* _Work instructions_
Both the line below containing "Ti2WAl9 (Fmmm), relaxed in r2SCAN+D3(BJ)" and the line containing "In Si3N4, one", along with every line between them, should be repeated exactly; no other line belongs in the answer.

* _Information given_
----------

Relaxed structures: Ti2TaAl9

In Ti2TaAl9, every Ta atom was replaced by Nb or W. Each began in the structure of Ti2TaAl9, and the atoms and the lattice relaxed within its symmetry.

Ti2TaAl9 (Fmmm), relaxed in BEEF-vdW (VASP):
{"group": "Fmmm", "cell": {"a": 5.433, "b": 8.601, "c": 16.293}, "sites": [["Al", "4b", 0, 0, 0.5], ["Al", "8f", 0.25, 0.25, 0.25], ["Al", "8i", 0, 0, 0.1683], ["Al", "16j", 0.25, 0.25, 0.0836], ["Ta", "4a", 0, 0, 0], ["Ti", "8i", 0, 0, 0.3334]]}

Ti2TaAl9 (Fmmm), relaxed in r2SCAN+D3(BJ) (our DFT code):
{"group": "Fmmm", "cell": {"a": 5.378, "b": 8.51, "c": 16.131}, "sites": [["Al", "4b", 0, 0, 0.5], ["Al", "8f", 0.25, 0.25, 0.25], ["Al", "8i", 0, 0, 0.1681], ["Al", "16j", 0.25, 0.25, 0.0836], ["Ta", "4a", 0, 0, 0], ["Ti", "8i", 0, 0, 0.3333]]}

Ti2NbAl9 (Fmmm), relaxed in PBEsol (our DFT code):
{"group": "Fmmm", "cell": {"a": 5.399, "b": 8.569, "c": 16.192}, "sites": [["Al", "4b", 0, 0, 0.5], ["Al", "8f", 0.25, 0.25, 0.25], ["Al", "8i", 0, 0, 0.1678], ["Al", "16j", 0.25, 0.25, 0.0836], ["Nb", "4a", 0, 0, 0], ["Ti", "8i", 0, 0, 0.3332]]}

Ti2NbAl9 (Fmmm), relaxed in r2SCAN+D3(BJ) (our DFT code):
{"group": "Fmmm", "cell": {"a": 5.379, "b": 8.529, "c": 16.136}, "sites": [["Al", "4b", 0, 0, 0.5], ["Al", "8f", 0.25, 0.25, 0.25], ["Al", "8i", 0, 0, 0.1678], ["Al", "16j", 0.25, 0.25, 0.0837], ["Nb", "4a", 0, 0, 0], ["Ti", "8i", 0, 0, 0.3332]]}

Ti2WAl9 (Fmmm), relaxed in BEEF-vdW (VASP):
{"group": "Fmmm", "cell": {"a": 5.406, "b": 8.488, "c": 16.21}, "sites": [["Al", "4b", 0, 0, 0.5], ["Al", "8f", 0.25, 0.25, 0.25], ["Al", "8i", 0, 0, 0.1676], ["Al", "16j", 0.25, 0.25, 0.0832], ["Ti", "8i", 0, 0, 0.3341], ["W", "4a", 0, 0, 0]]}

Ti2WAl9 (Fmmm), relaxed in r2SCAN+D3(BJ) (our DFT code):
{"group": "Fmmm", "cell": {"a": 5.352, "b": 8.394, "c": 16.048}, "sites": [["Al", "4b", 0, 0, 0.5], ["Al", "8f", 0.25, 0.25, 0.25], ["Al", "8i", 0, 0, 0.1674], ["Al", "16j", 0.25, 0.25, 0.0831], ["Ti", "8i", 0, 0, 0.3341], ["W", "4a", 0, 0, 0]]}
Relaxed structures: Si3N4

In Si3N4, one N atom in 16 was replaced by C or O. All runs used one cell of 28 atoms, in which the atoms and the lattice relaxed.

O substituting for N in Si3N4 (I-43d), 1 in 16, spin-polarized, relaxed in r2SCAN (VASP):
{"group": "R3", "cell": {"a": 9.144, "c": 11.163}, "sites": [["N", "3a", 0, 0, 0.2166], ["N", "3a", 0, 0, 0.4708], ["N", "3a", 0, 0, 0.9649], ["N", "9b", 0.0206, 0.4783, 0.5117], ["N", "9b", 0.0212, 0.5424, 0.7606], ["N", "9b", 0.0217, 0.4793, 0.0105], ["N", "9b", 0.0218, 0.5426, 0.2608], ["O", "3a", 0, 0, 0.7162], ["Si", "9b", 0.0409, 0.8328, 0.4583], ["Si", "9b", 0.0413, 0.8332, 0.9584], ["Si", "9b", 0.0418, 0.2072, 0.2081], ["Si", "9b", 0.0429, 0.2165, 0.7089]]}

Relaxed crystal structures

Eu2(CN2)F2 (P-3m1), relaxed in r2SCAN:
{"group": "P-3m1", "cell": {"a": 4.012, "c": 8.296}, "sites": [["Eu", "2d", "1/3", "2/3", 0.2944], ["C", "1a", 0, 0, 0], ["N", "2c", 0, 0, 0.1486], ["F", "2d", "1/3", "2/3", 0.5948]]}

Y3CNF2 (R3m), relaxed in r2SCAN:
{"group": "R3m", "cell": {"a": 3.599, "c": 27.626}, "sites": [["Y", "3a", 0, 0, 0], ["Y", "3a", 0, 0, 0.7678], ["Y", "3a", 0, 0, 0.2347], ["C", "3a", 0, 0, 0.6163], ["N", "3a", 0, 0, 0.3933], ["F", "3a", 0, 0, 0.1397], ["F", "3a", 0, 0, 0.8586]]}

Y3CNF2 (P2/m), relaxed in r2SCAN:
{"group": "P2/m", "cell": {"a": 6.212, "b": 3.592, "c": 9.469, "beta": 102.7}, "sites": [["Y", "1a", 0, 0, 0], ["Y", "1e", 0.5, 0.5, 0], ["Y", "2m", 0.7637, 0, 0.2975], ["Y", "2n", 0.2676, 0.5, 0.3007], ["C", "2m", 0.3857, 0, 0.1622], ["N", "2n", 0.8892, 0.5, 0.1651], ["F", "2m", 0.1353, 0, 0.4202], ["F", "2n", 0.6458, 0.5, 0.4214]]}

Y3CNF2 (P21/m), relaxed in r2SCAN:
{"group": "P2_1/m", "cell": {"a": 6.215, "b": 3.591, "c": 9.464, "beta": 102.53}, "sites": [["Y", "2e", 0.2525, 0.25, 1.0005], ["Y", "2e", 0.0138, 0.25, 0.2976], ["Y", "2e", 0.4808, 0.25, 0.6992], ["C", "2e", 0.6394, 0.25, 0.1622], ["N", "2e", 0.8629, 0.25, 0.8343], ["F", "2e", 0.3846, 0.25, 0.4222], ["F", "2e", 0.1029, 0.25, 0.5802]]}

La3CNF2 (P21/m), relaxed in r2SCAN:
{"group": "P2_1/m", "cell": {"a": 6.697, "b": 3.889, "c": 10.124, "beta": 102.64}, "sites": [["La", "2e", 0.2511, 0.25, -0.0015], ["La", "2e", 0.0191, 0.25, 0.3053], ["La", "2e", 0.4833, 0.25, 0.6954], ["C", "2e", 0.643, 0.25, 0.16], ["N", "2e", 0.8594, 0.25, 0.8217], ["F", "2e", 0.3934, 0.25, 0.4226], ["F", "2e", 0.1089, 0.25, 0.576]]}

Y3CNF2 (R-3m), relaxed in r2SCAN:
{"group": "R-3m", "cell": {"a": 3.601, "c": 55.242}, "sites": [["Y", "6c", 0, 0, 0.6914], ["Y", "6c", 0, 0, 0.4248], ["Y", "6c", 0, 0, 0.8087], ["C", "3a", 0, 0, 0], ["C", "3b", 0, 0, 0.5], ["N", "6c", 0, 0, 0.1113], ["F", "6c", 0, 0, 0.3783], ["F", "6c", 0, 0, 0.7377]]}

Th3C2NF (R-3m), relaxed in r2SCAN:
{"group": "R-3m", "cell": {"a": 3.93, "c": 56.924}, "sites": [["Th", "6c", 0, 0, 0.1326], ["Th", "6c", 0, 0, 0.7458], ["Th", "6c", 0, 0, 0.3598], ["C", "6c", 0, 0, 0.448], ["C", "6c", 0, 0, 0.062], ["N", "6c", 0, 0, 0.6836], ["F", "6c", 0, 0, 0.8214]]}

Y3CNF2 (R3m), relaxed in HSE06:
{"group": "R3m", "cell": {"a": 3.586, "c": 27.809}, "sites": [["Y", "3a", 0, 0, 0], ["Y", "3a", 0, 0, 0.767], ["Y", "3a", 0, 0, 0.2358], ["C", "3a", 0, 0, 0.6168], ["N", "3a", 0, 0, 0.393], ["F", "3a", 0, 0, 0.1386], ["F", "3a", 0, 0, 0.8595]]}
Relaxed surfaces of GeSSe (P21/c)

Miller indices refer to the conventional cell with roughly a = 7.0 Å, b = 16.4 Å, c = 12.2 Å, beta = 90.8°. A slab's termination, or an adsorbate's site, needn't be the most stable one. Unless it was free, the lattice is the bulk crystal's, which may come from another functional.

A (001) slab (16 Ge, 16 S and 16 Se atoms), relaxed in r2SCAN:
48
Lattice="7.1283 0 0 0 16.5376 0 0 0 23.7525" pbc="T T F"
Se 0.774 5.224 6.913
Se 4.33 5.409 6.916
Se 5.61 1.775 7.08
Se 2.037 8.789 7.123
S 1.21 12.418 7.438
S 4.795 14.684 7.408
S 4.588 11.208 8.224
S 1.034 15.903 8.236
Ge 5.979 16.344 8.336
Ge 2.56 4.996 8.437
Ge 6.125 5.615 8.426
Ge 2.405 10.765 8.364
Ge 4.679 13.25 9.099
Ge 1.097 13.862 9.122
Ge 4.819 2.493 9.194
S 2.635 2.942 9.295
S 6.21 7.639 9.349
Ge 1.27 8.082 9.251
S 5.998 4.169 10.105
S 2.438 6.394 10.155
Se 5.187 0.528 10.456
Se 1.653 10.049 10.5
Se 6.446 13.489 10.638
Se 2.9 13.622 10.621
Se 4.228 2.916 13.131
Se 0.682 3.048 13.114
Se 5.475 6.489 13.253
Se 1.941 16.01 13.296
S 4.69 10.143 13.597
S 1.13 12.369 13.648
S 0.918 8.898 14.403
Ge 5.859 8.456 14.502
S 4.493 13.596 14.457
Ge 6.031 2.676 14.631
Ge 2.309 14.044 14.558
Ge 2.449 3.287 14.654
Ge 1.003 10.923 15.327
Ge 4.568 11.542 15.316
Ge 1.149 0.194 15.417
Ge 4.723 5.773 15.388
S 6.094 0.635 15.516
S 2.541 5.33 15.529
S 2.333 1.854 16.345
S 5.919 4.119 16.315
Se 5.092 7.749 16.63
Se 1.518 14.763 16.672
Se 2.799 11.128 16.836
Se 6.354 11.313 16.839
Relaxed structures: LiLa2CuO2S2

One point defect at a time was put into LiLa2CuO2S2: Li vacancy; Cu vacancy; La vacancy. The perfect cell has 32 atoms. Its lattice was held, and the atoms relaxed.

A neutral Li vacancy in LiLa2CuO2S2 (P-4m2), 32-atom cell, relaxed in PBEsol (VASP):
{"group": "I-4m2", "cell": {"a": 7.911, "c": 16.845}, "sites": [["Cu", "8g", 0.243, 0.243, 0], ["La", "8i", 0, 0.2485, 0.1753], ["La", "8i", 0, 0.2514, 0.6754], ["Li", "2b", 0, 0, 0.5], ["Li", "4f", 0, 0.5, 0.5012], ["O", "2c", 0, 0.5, 0.25], ["O", "2d", 0, 0.5, 0.75], ["O", "4e", 0, 0, 0.2504], ["O", "8h", 0.2498, 0.2502, 0.75], ["S", "8i", 0, 0.2502, 0.9217], ["S", "8i", 0, 0.2502, 0.4222]]}

A neutral Cu vacancy in LiLa2CuO2S2 (P-4m2), 32-atom cell, spin-polarized, relaxed in PBEsol (VASP):
{"group": "I-4m2", "cell": {"a": 7.911, "c": 16.845}, "sites": [["Cu", "2b", 0, 0, 0.5], ["Cu", "4f", 0, 0.5, 0.0024], ["La", "8i", 0, 0.2478, 0.8235], ["La", "8i", 0, 0.2531, 0.3249], ["Li", "8g", 0.239, 0.239, 0], ["O", "2c", 0, 0.5, 0.25], ["O", "2d", 0, 0.5, 0.75], ["O", "4e", 0, 0, 0.251], ["O", "8h", 0.2493, 0.2507, 0.75], ["S", "8i", 0, 0.2511, 0.5764], ["S", "8i", 0, 0.2605, 0.0839]]}

A neutral La vacancy in LiLa2CuO2S2 (P-4m2), 32-atom cell, spin-polarized, relaxed in PBEsol (VASP):
{"group": "Imm2", "cell": {"a": 7.911, "b": 7.911, "c": 16.845}, "sites": [["Cu", "4d", 0, 0.2506, 0.2519], ["Cu", "4d", 0, 0.2526, 0.7488], ["La", "2a", 0, 0, 0.4283], ["La", "2a", 0, 0, 0.928], ["La", "2b", 0, 0.5, 0.9224], ["La", "8e", 0.2477, 0.2523, 0.5691], ["Li", "4c", 0.2444, 0.5, 0.2549], ["Li", "4c", 0.2477, 0.5, 0.7478], ["O", "4c", 0.2279, 0, 0.0084], ["O", "4c", 0.2442, 0.5, 0.9957], ["O", "4d", 0, 0.2281, 0.5088], ["O", "4d", 0, 0.2557, 0.9954], ["S", "2a", 0, 0, 0.1776], ["S", "2a", 0, 0, 0.6783], ["S", "2b", 0, 0.5, 0.176], ["S", "2b", 0, 0.5, 0.6722], ["S", "8e", 0.2467, 0.255, 0.823]]}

----------

* _Result for this exercise_
Ti2WAl9 (Fmmm), relaxed in r2SCAN+D3(BJ) (our DFT code):
{"group": "Fmmm", "cell": {"a": 5.352, "b": 8.394, "c": 16.048}, "sites": [["Al", "4b", 0, 0, 0.5], ["Al", "8f", 0.25, 0.25, 0.25], ["Al", "8i", 0, 0, 0.1674], ["Al", "16j", 0.25, 0.25, 0.0831], ["Ti", "8i", 0, 0, 0.3341], ["W", "4a", 0, 0, 0]]}
Relaxed structures: Si3N4

In Si3N4, one N atom in 16 was replaced by C or O. All runs used one cell of 28 atoms, in which the atoms and the lattice relaxed.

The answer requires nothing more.